ASSIGNMENT:
List each line of the data that holds the word "substitution".

===

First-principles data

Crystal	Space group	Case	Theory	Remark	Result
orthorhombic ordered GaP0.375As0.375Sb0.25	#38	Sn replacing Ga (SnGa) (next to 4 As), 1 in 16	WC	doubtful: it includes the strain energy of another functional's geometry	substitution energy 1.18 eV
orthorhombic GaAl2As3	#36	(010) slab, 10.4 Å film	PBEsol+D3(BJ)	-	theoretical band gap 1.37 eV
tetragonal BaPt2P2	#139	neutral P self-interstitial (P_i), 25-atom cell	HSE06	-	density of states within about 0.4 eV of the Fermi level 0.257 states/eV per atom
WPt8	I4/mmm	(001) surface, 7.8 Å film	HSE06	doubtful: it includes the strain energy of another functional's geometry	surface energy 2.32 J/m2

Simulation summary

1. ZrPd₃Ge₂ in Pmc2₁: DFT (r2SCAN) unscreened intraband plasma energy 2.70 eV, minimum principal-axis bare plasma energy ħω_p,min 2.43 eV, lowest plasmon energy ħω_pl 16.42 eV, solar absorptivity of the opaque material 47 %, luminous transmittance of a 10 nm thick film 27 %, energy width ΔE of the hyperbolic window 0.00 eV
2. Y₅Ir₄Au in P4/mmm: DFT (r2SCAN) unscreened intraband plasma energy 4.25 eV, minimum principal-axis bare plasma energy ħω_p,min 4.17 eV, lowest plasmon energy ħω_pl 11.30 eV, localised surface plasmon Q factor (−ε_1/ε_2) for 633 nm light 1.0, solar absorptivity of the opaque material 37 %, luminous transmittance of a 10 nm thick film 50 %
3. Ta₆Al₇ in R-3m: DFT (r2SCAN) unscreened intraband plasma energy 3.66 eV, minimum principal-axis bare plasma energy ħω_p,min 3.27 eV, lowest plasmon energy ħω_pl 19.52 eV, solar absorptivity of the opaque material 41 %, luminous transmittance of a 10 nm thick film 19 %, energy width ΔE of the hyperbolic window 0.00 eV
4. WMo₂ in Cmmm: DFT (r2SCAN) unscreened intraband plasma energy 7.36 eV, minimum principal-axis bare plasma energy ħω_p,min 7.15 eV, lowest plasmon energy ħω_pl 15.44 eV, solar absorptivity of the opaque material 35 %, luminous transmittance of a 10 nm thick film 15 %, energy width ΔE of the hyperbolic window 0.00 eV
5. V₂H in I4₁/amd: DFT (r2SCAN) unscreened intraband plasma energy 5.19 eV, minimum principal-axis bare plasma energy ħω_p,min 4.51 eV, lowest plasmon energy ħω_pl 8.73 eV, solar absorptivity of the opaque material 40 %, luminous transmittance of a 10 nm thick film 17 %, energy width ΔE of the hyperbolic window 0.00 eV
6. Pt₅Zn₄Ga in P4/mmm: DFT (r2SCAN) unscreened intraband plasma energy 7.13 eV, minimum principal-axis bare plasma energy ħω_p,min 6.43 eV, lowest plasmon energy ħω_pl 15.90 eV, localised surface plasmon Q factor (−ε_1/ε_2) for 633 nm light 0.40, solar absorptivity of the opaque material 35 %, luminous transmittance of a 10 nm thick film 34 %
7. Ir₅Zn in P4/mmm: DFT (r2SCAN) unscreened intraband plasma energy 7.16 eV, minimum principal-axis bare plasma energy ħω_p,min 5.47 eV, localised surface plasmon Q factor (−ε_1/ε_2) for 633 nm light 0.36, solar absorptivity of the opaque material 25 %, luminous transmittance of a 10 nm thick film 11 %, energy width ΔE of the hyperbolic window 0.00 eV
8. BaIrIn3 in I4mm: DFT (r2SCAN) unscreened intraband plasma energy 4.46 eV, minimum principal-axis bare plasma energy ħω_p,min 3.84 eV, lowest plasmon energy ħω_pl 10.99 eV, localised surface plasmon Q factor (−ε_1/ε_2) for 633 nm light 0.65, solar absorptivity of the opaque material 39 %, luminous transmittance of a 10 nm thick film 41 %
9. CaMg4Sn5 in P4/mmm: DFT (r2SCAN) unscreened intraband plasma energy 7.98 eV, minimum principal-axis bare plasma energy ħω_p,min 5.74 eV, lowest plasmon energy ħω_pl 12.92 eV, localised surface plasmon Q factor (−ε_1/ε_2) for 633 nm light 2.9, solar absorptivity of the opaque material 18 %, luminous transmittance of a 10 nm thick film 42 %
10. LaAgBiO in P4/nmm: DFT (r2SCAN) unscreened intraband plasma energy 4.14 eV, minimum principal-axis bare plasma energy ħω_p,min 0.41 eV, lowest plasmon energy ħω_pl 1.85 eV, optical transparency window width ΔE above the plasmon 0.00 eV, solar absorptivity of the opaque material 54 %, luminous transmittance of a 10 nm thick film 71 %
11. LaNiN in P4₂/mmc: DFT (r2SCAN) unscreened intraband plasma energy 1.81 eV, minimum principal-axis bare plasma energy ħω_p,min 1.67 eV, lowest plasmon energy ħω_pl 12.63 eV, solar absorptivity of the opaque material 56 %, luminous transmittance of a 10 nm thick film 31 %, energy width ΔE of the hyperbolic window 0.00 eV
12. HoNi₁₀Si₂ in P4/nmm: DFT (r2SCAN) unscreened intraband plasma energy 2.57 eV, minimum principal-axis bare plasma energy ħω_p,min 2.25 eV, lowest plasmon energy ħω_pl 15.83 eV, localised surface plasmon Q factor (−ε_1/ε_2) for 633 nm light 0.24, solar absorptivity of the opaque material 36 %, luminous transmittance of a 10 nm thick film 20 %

===

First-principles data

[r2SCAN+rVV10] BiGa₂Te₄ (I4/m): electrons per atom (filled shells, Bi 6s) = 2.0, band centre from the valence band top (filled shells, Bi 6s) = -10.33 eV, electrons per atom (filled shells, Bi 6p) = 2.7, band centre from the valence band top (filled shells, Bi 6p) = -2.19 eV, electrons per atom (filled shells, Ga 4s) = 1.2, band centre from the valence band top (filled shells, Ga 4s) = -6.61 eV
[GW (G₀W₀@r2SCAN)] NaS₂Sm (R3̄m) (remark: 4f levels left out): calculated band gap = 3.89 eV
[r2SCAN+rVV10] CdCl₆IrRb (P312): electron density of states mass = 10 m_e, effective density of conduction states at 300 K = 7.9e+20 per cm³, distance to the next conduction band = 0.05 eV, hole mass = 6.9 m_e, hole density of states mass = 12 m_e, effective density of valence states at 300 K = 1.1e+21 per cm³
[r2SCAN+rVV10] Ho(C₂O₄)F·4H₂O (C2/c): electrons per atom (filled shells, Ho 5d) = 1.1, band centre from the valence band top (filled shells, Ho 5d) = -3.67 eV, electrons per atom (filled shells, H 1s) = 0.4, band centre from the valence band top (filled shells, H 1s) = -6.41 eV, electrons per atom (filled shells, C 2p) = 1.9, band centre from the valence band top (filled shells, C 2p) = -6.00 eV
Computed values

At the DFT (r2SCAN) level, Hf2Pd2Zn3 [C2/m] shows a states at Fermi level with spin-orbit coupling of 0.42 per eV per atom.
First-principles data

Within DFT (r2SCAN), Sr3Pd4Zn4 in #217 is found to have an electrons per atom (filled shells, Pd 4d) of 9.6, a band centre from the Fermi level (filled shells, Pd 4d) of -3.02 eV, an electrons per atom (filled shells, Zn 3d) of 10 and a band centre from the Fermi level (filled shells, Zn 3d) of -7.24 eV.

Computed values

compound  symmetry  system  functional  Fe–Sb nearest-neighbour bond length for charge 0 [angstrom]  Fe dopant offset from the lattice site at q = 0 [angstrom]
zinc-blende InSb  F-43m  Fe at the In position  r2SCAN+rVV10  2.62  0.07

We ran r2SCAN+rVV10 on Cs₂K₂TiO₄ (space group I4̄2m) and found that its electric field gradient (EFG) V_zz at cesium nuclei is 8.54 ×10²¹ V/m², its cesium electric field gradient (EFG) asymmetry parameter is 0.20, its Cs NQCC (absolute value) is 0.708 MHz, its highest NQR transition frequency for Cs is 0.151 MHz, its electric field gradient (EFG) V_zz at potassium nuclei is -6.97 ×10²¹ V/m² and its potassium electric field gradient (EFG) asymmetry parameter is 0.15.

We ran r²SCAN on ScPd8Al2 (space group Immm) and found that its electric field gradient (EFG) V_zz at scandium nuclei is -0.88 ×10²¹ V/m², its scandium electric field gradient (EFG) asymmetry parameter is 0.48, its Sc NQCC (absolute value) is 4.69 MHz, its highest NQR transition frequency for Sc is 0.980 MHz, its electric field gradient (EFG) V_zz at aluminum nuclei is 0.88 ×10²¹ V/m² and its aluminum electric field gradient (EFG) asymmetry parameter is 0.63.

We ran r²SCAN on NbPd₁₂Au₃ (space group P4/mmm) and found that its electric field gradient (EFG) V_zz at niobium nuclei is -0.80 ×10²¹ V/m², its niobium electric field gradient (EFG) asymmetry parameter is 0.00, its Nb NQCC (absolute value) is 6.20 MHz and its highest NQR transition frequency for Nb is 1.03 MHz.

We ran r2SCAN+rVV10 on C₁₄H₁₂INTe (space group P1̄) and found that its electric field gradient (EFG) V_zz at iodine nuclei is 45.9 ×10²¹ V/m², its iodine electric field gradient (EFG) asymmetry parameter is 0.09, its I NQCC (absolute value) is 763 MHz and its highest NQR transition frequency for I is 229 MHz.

===

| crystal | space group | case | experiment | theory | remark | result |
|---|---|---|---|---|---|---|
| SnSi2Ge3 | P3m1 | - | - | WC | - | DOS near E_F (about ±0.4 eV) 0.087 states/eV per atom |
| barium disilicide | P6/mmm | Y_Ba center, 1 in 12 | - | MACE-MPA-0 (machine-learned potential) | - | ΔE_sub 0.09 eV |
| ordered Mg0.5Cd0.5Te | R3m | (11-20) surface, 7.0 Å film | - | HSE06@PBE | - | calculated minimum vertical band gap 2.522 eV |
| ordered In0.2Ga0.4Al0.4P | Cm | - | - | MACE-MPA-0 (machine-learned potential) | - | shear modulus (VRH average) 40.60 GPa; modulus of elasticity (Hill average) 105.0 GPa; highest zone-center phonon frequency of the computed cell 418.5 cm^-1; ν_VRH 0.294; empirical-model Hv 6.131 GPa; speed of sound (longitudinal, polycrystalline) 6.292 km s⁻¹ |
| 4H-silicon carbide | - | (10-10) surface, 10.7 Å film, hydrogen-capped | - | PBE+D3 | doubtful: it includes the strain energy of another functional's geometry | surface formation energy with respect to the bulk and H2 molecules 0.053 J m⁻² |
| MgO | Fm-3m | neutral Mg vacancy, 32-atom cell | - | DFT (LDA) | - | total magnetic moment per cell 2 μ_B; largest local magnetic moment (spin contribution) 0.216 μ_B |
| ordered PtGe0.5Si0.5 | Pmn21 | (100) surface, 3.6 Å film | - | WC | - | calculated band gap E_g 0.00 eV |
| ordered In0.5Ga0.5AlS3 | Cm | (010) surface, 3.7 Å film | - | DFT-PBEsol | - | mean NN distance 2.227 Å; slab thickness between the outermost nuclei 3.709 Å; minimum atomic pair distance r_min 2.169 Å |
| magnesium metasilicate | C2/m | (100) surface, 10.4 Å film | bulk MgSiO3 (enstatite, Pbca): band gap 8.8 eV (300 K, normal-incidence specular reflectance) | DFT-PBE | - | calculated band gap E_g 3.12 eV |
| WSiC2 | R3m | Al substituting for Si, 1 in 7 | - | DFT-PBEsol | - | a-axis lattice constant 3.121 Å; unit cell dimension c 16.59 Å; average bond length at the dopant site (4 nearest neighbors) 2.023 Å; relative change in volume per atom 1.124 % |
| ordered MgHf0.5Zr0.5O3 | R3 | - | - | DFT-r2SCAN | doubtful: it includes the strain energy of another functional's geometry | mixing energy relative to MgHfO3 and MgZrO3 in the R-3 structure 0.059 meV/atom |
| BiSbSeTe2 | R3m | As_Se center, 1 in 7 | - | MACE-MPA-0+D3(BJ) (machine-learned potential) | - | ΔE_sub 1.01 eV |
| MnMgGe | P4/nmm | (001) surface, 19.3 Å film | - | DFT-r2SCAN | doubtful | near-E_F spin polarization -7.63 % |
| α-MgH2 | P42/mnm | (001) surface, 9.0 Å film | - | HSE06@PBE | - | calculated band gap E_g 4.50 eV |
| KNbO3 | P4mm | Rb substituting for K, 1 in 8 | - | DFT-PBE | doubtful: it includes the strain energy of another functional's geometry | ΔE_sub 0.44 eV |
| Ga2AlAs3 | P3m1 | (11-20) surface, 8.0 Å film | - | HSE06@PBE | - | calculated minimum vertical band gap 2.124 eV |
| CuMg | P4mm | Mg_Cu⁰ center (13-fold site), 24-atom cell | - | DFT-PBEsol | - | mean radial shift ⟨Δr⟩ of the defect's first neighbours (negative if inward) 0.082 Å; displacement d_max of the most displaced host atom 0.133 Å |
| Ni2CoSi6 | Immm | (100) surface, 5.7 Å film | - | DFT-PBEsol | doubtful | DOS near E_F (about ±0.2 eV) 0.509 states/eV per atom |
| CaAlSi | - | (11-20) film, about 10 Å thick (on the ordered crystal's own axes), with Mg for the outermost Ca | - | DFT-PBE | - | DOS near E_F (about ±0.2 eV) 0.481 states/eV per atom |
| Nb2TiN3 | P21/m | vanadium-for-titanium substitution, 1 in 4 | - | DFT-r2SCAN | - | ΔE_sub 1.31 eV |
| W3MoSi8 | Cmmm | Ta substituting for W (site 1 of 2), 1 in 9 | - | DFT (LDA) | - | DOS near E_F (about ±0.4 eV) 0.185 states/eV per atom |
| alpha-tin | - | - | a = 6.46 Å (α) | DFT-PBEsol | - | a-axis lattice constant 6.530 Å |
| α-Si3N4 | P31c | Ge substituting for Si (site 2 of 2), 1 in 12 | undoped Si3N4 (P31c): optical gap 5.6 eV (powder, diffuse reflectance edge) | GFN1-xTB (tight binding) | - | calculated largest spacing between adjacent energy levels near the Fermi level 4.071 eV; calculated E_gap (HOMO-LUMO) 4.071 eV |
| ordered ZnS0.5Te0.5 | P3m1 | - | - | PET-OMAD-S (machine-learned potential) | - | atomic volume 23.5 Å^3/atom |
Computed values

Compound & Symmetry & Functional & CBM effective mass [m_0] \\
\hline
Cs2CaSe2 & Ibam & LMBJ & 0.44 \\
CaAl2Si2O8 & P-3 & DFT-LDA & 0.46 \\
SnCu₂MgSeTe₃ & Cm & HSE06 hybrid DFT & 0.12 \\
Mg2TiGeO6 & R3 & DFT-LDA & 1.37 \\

===

RESULT OF THE TASK:
orthorhombic ordered GaP0.375As0.375Sb0.25	#38	Sn replacing Ga (SnGa) (next to 4 As), 1 in 16	WC	doubtful: it includes the strain energy of another functional's geometry	substitution energy 1.18 eV
| Nb2TiN3 | P21/m | vanadium-for-titanium substitution, 1 in 4 | - | DFT-r2SCAN | - | ΔE_sub 1.31 eV |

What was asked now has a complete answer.